SELECTED TEXT
________________________________________

Update August 8. 2015:  The Wikipedia page about Alfred de Grazia has been updated since I wrote this blog post.  The photo above is no longer on the page about Alfred de Grazia.  Wikipedia now has this page about the photo: https://commons.wikimedia.org/wiki/File:Capt.Alfred_de_Grazia_at_Dachau_concentration_camp,_ca_May_1st_1945.jpg

Continue reading my original blog post:

The photo above, borrowed from Wikipedia, shows Captain Alfred de Grazia, who was the Commanding Officer of the Psychological Warfare Propaganda team attached to the U.S. Seventh Army during World War II.  He is standing in front of a pile of bodies outside the Baracke X building at Dachau on May 1, 1945.

Did America really have an Army team, during World War II, that carried out PSYCHOLOGICAL WARFARE and PROPAGANDA?  To our everlasting shame — YES!!!

The men in America’s Psychological Warfare and Propaganda military unit were mostly Jewish immigrants from Germany, who had been trained at Camp Ritchie in Maryland; they were known as “The Ritchie Boys.”

________________________________________

DIRECTIONS
Use the blog post about the photo of Alfred de Grazia to answer these short questions.
(a) What date is given for the update?
(b) To which army was Captain de Grazia's team attached during World War II?
(c) At which camp in Maryland had "The Ritchie Boys" been trained?

GIVEN DATA

________________________________________

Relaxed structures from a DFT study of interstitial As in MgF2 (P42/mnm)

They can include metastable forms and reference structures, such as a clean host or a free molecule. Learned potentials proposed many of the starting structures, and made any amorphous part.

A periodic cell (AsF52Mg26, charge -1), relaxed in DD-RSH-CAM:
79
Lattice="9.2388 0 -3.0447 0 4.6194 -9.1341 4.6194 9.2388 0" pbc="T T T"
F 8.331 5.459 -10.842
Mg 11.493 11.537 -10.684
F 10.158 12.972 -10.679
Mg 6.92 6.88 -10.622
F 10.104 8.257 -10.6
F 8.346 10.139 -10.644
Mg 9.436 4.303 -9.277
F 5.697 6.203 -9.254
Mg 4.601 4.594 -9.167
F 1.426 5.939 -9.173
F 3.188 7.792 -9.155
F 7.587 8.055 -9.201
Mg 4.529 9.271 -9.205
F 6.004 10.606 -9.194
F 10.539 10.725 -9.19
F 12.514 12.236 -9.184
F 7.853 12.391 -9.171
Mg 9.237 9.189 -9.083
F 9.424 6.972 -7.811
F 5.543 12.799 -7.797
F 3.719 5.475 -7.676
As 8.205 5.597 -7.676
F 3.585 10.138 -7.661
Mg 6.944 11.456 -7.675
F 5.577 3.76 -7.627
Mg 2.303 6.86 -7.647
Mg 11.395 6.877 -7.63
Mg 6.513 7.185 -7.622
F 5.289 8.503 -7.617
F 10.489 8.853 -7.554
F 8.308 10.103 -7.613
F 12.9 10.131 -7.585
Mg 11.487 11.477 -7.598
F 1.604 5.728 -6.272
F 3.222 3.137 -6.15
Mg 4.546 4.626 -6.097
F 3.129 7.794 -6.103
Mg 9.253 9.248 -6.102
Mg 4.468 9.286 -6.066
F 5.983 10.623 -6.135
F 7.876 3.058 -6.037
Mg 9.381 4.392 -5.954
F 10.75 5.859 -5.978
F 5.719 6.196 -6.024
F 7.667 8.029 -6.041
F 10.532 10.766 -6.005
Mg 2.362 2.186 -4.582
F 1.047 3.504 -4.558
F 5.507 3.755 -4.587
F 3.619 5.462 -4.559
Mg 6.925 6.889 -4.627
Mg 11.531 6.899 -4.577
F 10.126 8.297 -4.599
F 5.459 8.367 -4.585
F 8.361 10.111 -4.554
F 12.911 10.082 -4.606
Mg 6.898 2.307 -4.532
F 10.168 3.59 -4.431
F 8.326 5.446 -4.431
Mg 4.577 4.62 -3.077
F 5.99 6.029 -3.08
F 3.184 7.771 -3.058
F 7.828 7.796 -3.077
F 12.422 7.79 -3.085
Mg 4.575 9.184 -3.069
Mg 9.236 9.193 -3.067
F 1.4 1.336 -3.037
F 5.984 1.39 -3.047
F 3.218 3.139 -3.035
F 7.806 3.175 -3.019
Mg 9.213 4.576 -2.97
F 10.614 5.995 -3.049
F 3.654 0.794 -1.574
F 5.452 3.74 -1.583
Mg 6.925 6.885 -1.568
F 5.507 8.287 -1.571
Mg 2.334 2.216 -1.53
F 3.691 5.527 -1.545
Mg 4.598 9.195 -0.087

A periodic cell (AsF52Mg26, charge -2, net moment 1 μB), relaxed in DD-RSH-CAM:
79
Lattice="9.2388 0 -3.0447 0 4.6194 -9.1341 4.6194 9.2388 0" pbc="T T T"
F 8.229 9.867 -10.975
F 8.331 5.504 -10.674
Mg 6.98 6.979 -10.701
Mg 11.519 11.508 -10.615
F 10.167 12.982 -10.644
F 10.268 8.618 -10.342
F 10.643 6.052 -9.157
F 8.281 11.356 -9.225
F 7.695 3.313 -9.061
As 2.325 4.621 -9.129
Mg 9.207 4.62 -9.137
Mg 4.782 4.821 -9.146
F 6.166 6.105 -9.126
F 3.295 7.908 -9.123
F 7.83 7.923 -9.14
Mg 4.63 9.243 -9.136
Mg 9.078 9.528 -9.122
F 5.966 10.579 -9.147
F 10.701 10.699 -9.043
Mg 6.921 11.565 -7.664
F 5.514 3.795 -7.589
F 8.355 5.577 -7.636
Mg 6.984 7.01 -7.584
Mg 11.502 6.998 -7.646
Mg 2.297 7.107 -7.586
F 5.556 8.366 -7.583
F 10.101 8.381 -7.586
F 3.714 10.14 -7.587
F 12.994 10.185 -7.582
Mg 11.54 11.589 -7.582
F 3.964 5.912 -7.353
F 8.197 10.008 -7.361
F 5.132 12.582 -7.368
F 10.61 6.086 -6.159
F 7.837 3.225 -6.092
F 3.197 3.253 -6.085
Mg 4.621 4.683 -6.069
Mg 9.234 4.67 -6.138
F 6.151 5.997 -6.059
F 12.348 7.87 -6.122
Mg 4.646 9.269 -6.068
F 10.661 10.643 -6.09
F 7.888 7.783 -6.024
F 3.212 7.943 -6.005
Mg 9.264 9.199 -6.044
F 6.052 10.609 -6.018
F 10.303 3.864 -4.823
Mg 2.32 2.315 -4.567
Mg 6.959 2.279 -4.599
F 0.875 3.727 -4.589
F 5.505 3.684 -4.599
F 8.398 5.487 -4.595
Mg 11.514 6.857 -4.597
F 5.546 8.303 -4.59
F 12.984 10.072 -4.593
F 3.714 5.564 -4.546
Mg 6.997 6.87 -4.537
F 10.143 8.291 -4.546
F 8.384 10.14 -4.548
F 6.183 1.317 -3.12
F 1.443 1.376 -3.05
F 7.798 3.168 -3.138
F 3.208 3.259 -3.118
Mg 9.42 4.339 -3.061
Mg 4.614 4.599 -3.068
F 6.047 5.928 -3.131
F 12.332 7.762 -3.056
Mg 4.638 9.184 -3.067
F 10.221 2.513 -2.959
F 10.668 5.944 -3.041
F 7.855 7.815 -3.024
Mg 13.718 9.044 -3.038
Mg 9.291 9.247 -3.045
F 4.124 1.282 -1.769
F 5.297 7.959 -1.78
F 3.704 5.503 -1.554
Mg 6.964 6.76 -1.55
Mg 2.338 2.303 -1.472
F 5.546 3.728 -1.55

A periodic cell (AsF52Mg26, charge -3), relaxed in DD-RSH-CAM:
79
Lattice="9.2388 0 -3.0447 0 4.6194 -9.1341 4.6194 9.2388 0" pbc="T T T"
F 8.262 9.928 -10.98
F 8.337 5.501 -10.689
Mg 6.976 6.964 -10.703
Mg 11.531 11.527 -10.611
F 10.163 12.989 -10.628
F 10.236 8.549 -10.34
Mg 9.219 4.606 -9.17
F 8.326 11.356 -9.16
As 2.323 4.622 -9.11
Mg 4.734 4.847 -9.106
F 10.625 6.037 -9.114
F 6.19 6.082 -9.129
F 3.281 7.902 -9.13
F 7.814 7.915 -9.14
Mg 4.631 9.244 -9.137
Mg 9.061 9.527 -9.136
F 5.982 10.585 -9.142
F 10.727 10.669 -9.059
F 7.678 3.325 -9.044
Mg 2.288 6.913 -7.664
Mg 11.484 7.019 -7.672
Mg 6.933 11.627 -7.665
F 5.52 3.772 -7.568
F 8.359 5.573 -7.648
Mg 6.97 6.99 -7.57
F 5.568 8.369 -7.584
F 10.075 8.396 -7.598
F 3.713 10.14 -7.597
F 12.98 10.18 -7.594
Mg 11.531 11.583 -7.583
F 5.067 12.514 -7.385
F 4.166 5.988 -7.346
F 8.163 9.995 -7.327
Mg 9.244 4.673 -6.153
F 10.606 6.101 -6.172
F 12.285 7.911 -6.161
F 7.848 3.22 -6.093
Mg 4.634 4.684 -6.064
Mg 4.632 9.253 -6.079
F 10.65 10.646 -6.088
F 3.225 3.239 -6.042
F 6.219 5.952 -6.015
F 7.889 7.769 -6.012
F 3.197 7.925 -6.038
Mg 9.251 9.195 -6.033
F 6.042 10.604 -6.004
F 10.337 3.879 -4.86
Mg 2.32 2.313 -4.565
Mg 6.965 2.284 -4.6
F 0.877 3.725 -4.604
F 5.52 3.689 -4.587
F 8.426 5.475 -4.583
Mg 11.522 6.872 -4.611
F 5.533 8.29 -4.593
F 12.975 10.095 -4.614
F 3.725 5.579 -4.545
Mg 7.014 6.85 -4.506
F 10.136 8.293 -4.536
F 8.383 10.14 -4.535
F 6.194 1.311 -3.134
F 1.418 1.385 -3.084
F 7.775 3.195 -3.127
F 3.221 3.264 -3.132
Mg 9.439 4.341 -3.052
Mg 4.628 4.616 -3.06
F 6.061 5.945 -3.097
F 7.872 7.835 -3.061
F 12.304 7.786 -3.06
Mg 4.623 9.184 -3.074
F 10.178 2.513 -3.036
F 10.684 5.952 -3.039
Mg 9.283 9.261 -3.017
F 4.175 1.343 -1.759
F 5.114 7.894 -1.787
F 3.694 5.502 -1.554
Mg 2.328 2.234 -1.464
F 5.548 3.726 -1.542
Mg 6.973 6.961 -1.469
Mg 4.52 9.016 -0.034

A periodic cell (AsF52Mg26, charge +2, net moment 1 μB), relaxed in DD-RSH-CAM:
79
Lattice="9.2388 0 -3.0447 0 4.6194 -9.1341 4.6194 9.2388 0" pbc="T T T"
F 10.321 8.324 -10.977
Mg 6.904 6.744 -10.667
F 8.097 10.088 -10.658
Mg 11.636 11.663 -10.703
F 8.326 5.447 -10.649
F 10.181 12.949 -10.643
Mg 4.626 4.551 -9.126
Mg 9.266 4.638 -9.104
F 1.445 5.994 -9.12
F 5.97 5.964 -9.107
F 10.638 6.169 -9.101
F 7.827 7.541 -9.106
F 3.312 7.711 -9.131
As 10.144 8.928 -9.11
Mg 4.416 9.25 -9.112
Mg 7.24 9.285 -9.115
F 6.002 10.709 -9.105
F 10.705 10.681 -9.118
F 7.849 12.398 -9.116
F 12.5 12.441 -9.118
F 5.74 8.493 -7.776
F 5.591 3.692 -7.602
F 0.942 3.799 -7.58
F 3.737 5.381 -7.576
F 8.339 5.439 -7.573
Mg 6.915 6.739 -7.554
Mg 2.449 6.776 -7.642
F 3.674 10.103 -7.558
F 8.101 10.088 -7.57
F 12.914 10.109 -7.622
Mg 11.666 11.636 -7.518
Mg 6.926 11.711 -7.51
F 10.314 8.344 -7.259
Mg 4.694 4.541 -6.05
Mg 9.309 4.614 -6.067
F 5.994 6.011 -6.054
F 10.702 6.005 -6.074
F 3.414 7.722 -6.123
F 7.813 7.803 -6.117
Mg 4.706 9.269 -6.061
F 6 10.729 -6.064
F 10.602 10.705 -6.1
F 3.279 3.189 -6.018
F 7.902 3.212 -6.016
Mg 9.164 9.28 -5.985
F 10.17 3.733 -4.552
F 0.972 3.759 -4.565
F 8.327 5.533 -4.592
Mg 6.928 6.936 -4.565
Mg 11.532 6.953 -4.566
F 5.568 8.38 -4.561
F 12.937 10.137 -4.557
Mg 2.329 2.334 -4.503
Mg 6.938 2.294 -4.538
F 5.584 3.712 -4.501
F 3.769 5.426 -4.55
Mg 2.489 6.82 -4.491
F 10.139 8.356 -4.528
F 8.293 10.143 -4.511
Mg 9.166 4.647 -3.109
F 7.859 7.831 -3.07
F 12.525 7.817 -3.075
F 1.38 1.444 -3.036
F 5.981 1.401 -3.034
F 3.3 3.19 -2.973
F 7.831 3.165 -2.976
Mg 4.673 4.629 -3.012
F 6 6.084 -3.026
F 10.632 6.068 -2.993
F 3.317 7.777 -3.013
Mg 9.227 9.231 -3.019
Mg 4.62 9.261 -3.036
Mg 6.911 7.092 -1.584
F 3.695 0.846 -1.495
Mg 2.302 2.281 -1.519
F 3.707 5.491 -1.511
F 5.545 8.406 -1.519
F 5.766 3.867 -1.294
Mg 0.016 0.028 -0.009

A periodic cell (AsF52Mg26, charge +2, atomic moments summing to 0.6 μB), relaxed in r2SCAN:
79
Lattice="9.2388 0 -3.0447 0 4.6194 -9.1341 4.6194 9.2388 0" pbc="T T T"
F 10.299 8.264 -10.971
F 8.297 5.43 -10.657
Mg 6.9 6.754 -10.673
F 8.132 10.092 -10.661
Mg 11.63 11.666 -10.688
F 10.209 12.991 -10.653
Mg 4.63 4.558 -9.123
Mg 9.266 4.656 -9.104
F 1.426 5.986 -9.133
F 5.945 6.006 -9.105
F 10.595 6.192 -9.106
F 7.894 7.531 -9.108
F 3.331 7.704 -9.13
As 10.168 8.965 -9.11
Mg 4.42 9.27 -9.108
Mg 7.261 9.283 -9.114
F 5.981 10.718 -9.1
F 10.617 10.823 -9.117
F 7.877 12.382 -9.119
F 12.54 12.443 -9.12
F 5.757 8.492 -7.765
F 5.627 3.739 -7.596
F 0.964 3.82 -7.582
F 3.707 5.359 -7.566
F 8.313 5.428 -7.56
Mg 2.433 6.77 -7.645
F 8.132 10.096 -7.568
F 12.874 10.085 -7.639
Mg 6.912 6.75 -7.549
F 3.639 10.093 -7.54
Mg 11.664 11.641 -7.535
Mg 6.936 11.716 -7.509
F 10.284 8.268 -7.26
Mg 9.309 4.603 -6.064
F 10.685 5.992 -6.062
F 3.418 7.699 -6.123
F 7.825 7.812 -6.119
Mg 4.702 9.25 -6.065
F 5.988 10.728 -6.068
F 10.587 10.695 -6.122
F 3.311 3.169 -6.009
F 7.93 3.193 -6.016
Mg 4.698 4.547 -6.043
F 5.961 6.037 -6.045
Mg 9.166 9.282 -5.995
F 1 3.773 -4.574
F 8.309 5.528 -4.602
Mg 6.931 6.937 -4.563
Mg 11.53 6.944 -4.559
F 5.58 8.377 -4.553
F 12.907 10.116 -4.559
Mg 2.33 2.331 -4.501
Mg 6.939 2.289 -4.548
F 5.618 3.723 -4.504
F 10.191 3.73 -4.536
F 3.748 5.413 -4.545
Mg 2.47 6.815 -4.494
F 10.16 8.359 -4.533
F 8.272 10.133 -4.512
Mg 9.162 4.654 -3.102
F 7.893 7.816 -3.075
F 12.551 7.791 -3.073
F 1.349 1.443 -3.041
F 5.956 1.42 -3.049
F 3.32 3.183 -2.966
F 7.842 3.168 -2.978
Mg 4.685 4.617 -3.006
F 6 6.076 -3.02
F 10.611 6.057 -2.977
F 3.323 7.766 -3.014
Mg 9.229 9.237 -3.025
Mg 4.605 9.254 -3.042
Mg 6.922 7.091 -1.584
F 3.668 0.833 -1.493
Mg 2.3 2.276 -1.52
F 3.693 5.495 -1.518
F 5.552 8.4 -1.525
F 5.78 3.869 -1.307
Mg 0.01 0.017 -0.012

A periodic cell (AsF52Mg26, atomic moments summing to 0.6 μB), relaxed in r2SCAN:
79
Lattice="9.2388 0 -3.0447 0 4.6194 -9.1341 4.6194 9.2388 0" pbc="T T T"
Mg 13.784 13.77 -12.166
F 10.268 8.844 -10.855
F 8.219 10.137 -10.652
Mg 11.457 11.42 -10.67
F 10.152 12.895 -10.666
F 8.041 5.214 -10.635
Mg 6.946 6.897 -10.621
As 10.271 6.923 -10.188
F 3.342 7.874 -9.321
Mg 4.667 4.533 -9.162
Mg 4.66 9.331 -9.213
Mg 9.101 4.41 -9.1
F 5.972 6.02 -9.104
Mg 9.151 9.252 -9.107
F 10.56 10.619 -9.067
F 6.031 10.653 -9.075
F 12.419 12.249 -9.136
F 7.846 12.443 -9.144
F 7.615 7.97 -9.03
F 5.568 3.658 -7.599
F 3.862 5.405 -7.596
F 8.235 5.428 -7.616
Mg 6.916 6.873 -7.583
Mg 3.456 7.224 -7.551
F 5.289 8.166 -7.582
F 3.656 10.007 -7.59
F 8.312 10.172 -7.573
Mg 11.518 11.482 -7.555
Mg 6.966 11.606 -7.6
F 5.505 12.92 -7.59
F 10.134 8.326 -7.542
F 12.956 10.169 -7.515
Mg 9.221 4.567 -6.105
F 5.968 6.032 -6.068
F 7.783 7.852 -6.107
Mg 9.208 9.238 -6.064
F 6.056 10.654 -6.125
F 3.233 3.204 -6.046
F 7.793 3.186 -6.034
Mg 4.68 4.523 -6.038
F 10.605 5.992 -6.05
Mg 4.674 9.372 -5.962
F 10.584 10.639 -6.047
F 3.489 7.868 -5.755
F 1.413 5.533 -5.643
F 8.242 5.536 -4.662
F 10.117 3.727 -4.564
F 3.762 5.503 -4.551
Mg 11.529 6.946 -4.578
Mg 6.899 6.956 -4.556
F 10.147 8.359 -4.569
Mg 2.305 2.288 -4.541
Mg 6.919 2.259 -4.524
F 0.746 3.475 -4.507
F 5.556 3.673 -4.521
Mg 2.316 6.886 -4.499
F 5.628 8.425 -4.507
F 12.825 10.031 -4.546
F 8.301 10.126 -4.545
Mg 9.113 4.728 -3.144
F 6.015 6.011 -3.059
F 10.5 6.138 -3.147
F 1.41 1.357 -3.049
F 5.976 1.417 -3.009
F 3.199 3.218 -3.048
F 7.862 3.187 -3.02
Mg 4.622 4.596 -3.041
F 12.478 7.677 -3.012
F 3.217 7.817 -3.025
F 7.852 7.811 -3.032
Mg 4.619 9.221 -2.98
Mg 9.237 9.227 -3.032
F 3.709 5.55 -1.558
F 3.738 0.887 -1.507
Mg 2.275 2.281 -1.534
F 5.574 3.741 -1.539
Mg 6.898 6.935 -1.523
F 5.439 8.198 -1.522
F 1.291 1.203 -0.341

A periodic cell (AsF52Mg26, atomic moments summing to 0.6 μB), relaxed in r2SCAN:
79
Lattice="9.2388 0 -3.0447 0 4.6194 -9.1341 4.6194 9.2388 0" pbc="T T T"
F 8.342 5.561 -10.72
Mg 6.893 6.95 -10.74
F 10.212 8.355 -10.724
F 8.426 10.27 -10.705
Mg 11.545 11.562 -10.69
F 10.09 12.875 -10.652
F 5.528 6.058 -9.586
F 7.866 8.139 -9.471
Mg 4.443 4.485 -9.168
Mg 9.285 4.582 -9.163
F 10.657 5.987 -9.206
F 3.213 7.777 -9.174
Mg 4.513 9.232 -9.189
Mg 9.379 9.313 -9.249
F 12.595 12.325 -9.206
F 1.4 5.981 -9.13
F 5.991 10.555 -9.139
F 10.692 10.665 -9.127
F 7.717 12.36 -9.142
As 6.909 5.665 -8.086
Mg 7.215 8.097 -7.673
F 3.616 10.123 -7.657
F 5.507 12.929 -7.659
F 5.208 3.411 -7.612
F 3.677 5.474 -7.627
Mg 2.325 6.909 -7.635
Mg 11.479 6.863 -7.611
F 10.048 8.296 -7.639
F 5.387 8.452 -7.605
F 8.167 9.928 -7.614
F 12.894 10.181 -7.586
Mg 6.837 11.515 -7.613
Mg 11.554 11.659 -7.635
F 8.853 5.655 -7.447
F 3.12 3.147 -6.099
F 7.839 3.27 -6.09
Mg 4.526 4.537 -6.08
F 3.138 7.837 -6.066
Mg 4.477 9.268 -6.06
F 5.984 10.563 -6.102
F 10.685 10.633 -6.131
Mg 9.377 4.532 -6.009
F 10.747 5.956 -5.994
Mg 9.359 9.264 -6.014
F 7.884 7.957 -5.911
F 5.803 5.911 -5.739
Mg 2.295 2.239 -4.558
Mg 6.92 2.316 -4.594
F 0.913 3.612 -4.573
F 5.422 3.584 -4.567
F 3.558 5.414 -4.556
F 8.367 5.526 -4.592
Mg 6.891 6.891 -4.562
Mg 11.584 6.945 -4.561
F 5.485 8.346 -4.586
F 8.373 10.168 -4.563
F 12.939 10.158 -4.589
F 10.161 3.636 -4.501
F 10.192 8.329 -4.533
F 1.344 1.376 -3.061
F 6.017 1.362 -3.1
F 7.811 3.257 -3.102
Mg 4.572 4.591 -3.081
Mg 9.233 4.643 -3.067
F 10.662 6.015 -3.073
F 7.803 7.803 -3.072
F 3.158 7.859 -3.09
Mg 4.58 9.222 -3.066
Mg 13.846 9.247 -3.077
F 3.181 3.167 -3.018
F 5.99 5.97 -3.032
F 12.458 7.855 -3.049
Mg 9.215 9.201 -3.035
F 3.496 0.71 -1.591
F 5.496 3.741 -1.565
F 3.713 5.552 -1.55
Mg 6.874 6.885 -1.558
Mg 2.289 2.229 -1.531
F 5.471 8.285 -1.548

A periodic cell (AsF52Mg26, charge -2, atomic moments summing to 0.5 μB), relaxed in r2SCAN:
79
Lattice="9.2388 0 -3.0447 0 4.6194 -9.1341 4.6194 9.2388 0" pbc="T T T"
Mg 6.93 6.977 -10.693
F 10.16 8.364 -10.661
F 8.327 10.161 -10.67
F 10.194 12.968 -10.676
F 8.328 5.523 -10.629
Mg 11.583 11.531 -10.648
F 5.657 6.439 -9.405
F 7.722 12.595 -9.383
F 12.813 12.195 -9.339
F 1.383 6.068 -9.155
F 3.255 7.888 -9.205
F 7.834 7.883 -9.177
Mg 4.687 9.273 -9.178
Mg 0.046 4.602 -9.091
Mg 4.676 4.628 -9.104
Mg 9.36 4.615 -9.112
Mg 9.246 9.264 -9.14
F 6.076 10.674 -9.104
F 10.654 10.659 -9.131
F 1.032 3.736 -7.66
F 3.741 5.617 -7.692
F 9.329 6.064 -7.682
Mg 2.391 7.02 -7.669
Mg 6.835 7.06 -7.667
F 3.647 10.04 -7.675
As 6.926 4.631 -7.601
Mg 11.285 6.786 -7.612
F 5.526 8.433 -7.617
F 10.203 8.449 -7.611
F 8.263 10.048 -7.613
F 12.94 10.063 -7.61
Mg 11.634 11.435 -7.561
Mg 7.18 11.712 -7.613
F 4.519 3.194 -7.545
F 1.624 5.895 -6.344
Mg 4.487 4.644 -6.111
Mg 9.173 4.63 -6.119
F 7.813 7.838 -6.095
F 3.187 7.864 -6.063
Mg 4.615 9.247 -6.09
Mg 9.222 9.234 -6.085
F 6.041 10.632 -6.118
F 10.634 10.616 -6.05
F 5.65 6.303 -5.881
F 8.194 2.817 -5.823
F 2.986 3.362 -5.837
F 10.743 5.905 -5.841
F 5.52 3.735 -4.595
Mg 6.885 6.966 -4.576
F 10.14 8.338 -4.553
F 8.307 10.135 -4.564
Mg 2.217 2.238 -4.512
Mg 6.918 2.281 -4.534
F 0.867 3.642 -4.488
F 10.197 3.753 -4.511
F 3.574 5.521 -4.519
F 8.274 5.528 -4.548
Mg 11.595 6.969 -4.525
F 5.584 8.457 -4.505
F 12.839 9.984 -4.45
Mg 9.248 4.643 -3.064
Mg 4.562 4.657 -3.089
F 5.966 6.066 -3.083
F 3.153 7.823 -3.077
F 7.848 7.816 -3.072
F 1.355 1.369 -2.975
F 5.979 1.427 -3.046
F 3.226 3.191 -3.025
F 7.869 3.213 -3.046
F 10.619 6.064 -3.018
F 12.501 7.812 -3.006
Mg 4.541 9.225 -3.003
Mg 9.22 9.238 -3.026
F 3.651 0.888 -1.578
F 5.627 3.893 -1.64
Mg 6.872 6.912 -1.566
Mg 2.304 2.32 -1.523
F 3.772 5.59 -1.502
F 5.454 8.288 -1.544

________________________________________

ANSWER SPACE
(a) August 8, 2015
(b) The U.S. Seventh Army
(c) Camp Ritchie